In the past twenty years hundreds of infants and young children have died after being left in vehicles, usually by accident. When turning the vehicle off, drivers of the Traverse are reminded to check the back seat if they opened the rear door before starting out. The Journey doesn’t offer a back seat reminder.
The Traverse has a standard front seat center airbag, which deploys between the driver and front passenger, protecting them from injuries caused by striking each other in serious side impacts. The Journey doesn’t offer front seat center airbags.
The Traverse (except L/LS/LT/RS) offers optional Front Automatic Braking, which use forward mounted sensors to warn the driver of a possible collision ahead. If the driver doesn’t react and the system determines a collision is imminent, it automatically applies the brakes at full-force in order to reduce the force of the crash or avoid it altogether. The Journey doesn't offer collision warning or crash mitigation brakes.
The Traverse (except L/LS/LT/RS)’s optional lane departure warning system alerts a temporarily inattentive driver when the vehicle begins to leave its lane and gently nudges the vehicle back towards its lane. The Journey doesn’t offer a lane departure warning system.
The Traverse (except L/LS) offers an optional Surround Vision to allow the driver to see objects all around the vehicle on a screen. The Journey only offers a rear monitor and rear parking sensors that beep or flash a light. That doesn’t help with obstacles to the front or sides.
The Traverse (except L/LS)’s optional blind spot warning system uses digital cameras monitored by computer to alert the driver to moving objects in the vehicle’s blind spots where the side view mirrors don’t reveal them. The Journey doesn’t offer a system to reveal objects in the driver’s blind spots.
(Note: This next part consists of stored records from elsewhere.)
[PBEsol] ScFe [I4/mcm]: D_calc = 5.28 g/cm^3, E_compound − E_competing phases = 183 meV/atom, electronic DOS g(EF) = 0.89 per eV per atom
[r2SCAN] Sr2RhSe3F [P2_1/c]: D_calc = 5.22 g/cm^3, E_compound − E_competing phases = 221 meV/atom, E_coh = 4.39 eV per atom
[r2SCAN+U+rVV10] ZnNiSb2O5 [P2_1/c]: D_calc = 5.11 g/cm^3, E_compound − E_competing phases = 120 meV/atom
[r2SCAN+rVV10] Cu2RuS3 [Pca2_1]: D_calc = 6.12 g/cm^3, E_compound − E_competing phases = 59 meV/atom, E_coh = 4.45 eV per atom
[r2SCAN+rVV10] InAlSe2S [Cc]: D_calc = 4.22 g/cm^3, E_coh = 3.85 eV per atom
[r2SCAN+rVV10] AuRhGe2S6 [Pm]: D_calc = 5.10 g/cm^3, E_compound − E_competing phases = 53 meV/atom, E_coh = 4.00 eV per atom
[r2SCAN] Ba2CuCoN2 [P4_2/mnm]: D_calc = 6.11 g/cm^3, E_compound − E_competing phases = 87 meV/atom, E_coh = 4.15 eV per atom, electronic DOS g(EF) = 0.30 per eV per atom
[r2SCAN+U] Mn2MoO6 [P4_2/mnm]: D_calc = 5.39 g/cm^3, electronic DOS g(EF) = 0.179 per eV per atom
[r2SCAN+rVV10] SnTe2 [P-3m1]: D_calc = 6.41 g/cm^3, E_coh = 2.97 eV per atom, electronic DOS g(EF) = 0.322 per eV per atom
[r2SCAN] Ba2GaO3 [P-1]: D_calc = 5.48 g/cm^3, E_compound − E_competing phases = 32 meV/atom, E_coh = 5.09 eV per atom
[r2SCAN+rVV10] SnIrTeSe6 [P-31c]: D_calc = 6.76 g/cm^3, E_compound − E_competing phases = 15 meV/atom, E_coh = 3.59 eV per atom, electronic DOS g(EF) = 0.39 per eV per atom
[r2SCAN] Co6Pd3C [Fmmm]: D_calc = 9.41 g/cm^3, E_compound − E_competing phases = 198 meV/atom, E_coh = 4.64 eV per atom, electronic DOS g(EF) = 0.71 per eV per atom
[r2SCAN] AlMo2N5 [P3m1]: D_calc = 6.20 g/cm^3, E_compound − E_competing phases = 66 meV/atom, E_coh = 5.52 eV per atom, electronic DOS g(EF) = 0.03 per eV per atom
[r2SCAN] RbN [Immm]: D_calc = 3.26 g/cm^3, E_compound − E_competing phases = 72 meV/atom, E_coh = 2.84 eV per atom
[r2SCAN+rVV10] MgSnSiO5 [Pnma]: D_calc = 4.22 g/cm^3, E_coh = 5.62 eV per atom
[r2SCAN+rVV10] Cu2SiO3(SeO3) [C2]: D_calc = 4.60 g/cm^3, E_compound − E_competing phases = 90 meV/atom, E_coh = 4.69 eV per atom
[r2SCAN+U] Ni2ZrO4 [P-4m2]: D_calc = 5.68 g/cm^3, E_compound − E_competing phases = 57 meV/atom
[r2SCAN] BaIrTe3 [P4/nmm]: D_calc = 7.23 g/cm^3, E_compound − E_competing phases = 331 meV/atom, E_coh = 3.92 eV per atom, electronic DOS g(EF) = 0.63 per eV per atom
[r2SCAN] Ni6SiB [Pmc21]: D_calc = 8.09 g/cm^3, E_compound − E_competing phases = 79 meV/atom, E_coh = 5.11 eV per atom, electronic DOS g(EF) = 0.64 per eV per atom
[r2SCAN+rVV10] Hf4S5 [Cm], no spin: D_calc = 8.78 g/cm^3, E_coh = 6.44 eV per atom, electronic DOS g(EF) = 0.324 per eV per atom
[r2SCAN+rVV10] BiNbSb2Te6 [P3]: D_calc = 6.81 g/cm^3, E_compound − E_competing phases = 46 meV/atom, E_coh = 3.24 eV per atom, electronic DOS g(EF) = 0.28 per eV per atom
[r2SCAN] TaRh3Ge [Cmmm]: D_calc = 12.76 g/cm^3, E_coh = 6.13 eV per atom, electronic DOS g(EF) = 0.389 per eV per atom
[r2SCAN+rVV10] Sc3MgPtP5 [R3m]: D_calc = 4.68 g/cm^3, E_coh = 5.01 eV per atom, electronic DOS g(EF) = 0.129 per eV per atom
[r2SCAN+U] PrEuTiO4 [P2_1/c]: D_calc = 6.82 g/cm^3, E_compound − E_competing phases = 62 meV/atom
[r2SCAN] HfTi2C3 [Immm]: D_calc = 7.83 g/cm^3, E_compound − E_competing phases = 49 meV/atom, E_coh = 7.40 eV per atom, electronic DOS g(EF) = 0.13 per eV per atom
[r2SCAN] ZrMoO4 [P2_1/c]: D_calc = 5.85 g/cm^3, E_coh = 6.67 eV per atom, electronic DOS g(EF) = 0.082 per eV per atom
[r2SCAN+rVV10] Sn2MoTe5 [Cm]: D_calc = 6.75 g/cm^3, E_compound − E_competing phases = 119 meV/atom, E_coh = 3.32 eV per atom, electronic DOS g(EF) = 0.47 per eV per atom
[r2SCAN+U] BaMo2TcO9 [P-3m1]: D_calc = 5.46 g/cm^3, E_compound − E_competing phases = 122 meV/atom, electronic DOS g(EF) = 0.09 per eV per atom
[r2SCAN+rVV10] AgTiVO5 [P21/c]: D_calc = 4.60 g/cm^3, E_compound − E_competing phases = 32 meV/atom, E_coh = 5.82 eV per atom
[r2SCAN] LiCu2NbS4 [I-4]: D_calc = 3.38 g/cm^3, E_compound − E_competing phases = 31 meV/atom, E_coh = 4.35 eV per atom
[r2SCAN] V4O5 [I4/m]: D_calc = 5.26 g/cm^3, E_compound − E_competing phases = 1 meV/atom, E_coh = 6.15 eV per atom
[r2SCAN+rVV10] Ag2Nb2S5 [C2/m]: D_calc = 5.33 g/cm^3, E_compound − E_competing phases = 36 meV/atom, E_coh = 4.76 eV per atom, electronic DOS g(EF) = 0.03 per eV per atom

To help make backing safer, the Traverse (except L/LS)’s optional cross-path warning system uses wide-angle radar in the rear bumper to alert the driver to vehicles approaching from the side, helping the driver avoid collisions. The Journey doesn’t offer a cross-path warning system.
The Traverse has standard OnStar®, which uses a global positioning satellite (GPS) receiver and a cellular system to get turn-by-turn driving directions, remotely unlock your doors if you lock your keys in, help track down your vehicle if it’s stolen or send emergency personnel to the scene if any airbags deploy. The Journey doesn’t offer a GPS response system, only a navigation computer with no live response for emergencies, so if you’re involved in an accident and you’re incapacitated help may not come as quickly.
Both the Traverse and the Journey have standard driver and passenger frontal airbags, front side-impact airbags, side-impact head airbags, front seatbelt pretensioners, front-wheel drive, four-wheel antilock brakes, traction control, electronic stability systems to prevent skidding, daytime running lights and available all-wheel drive.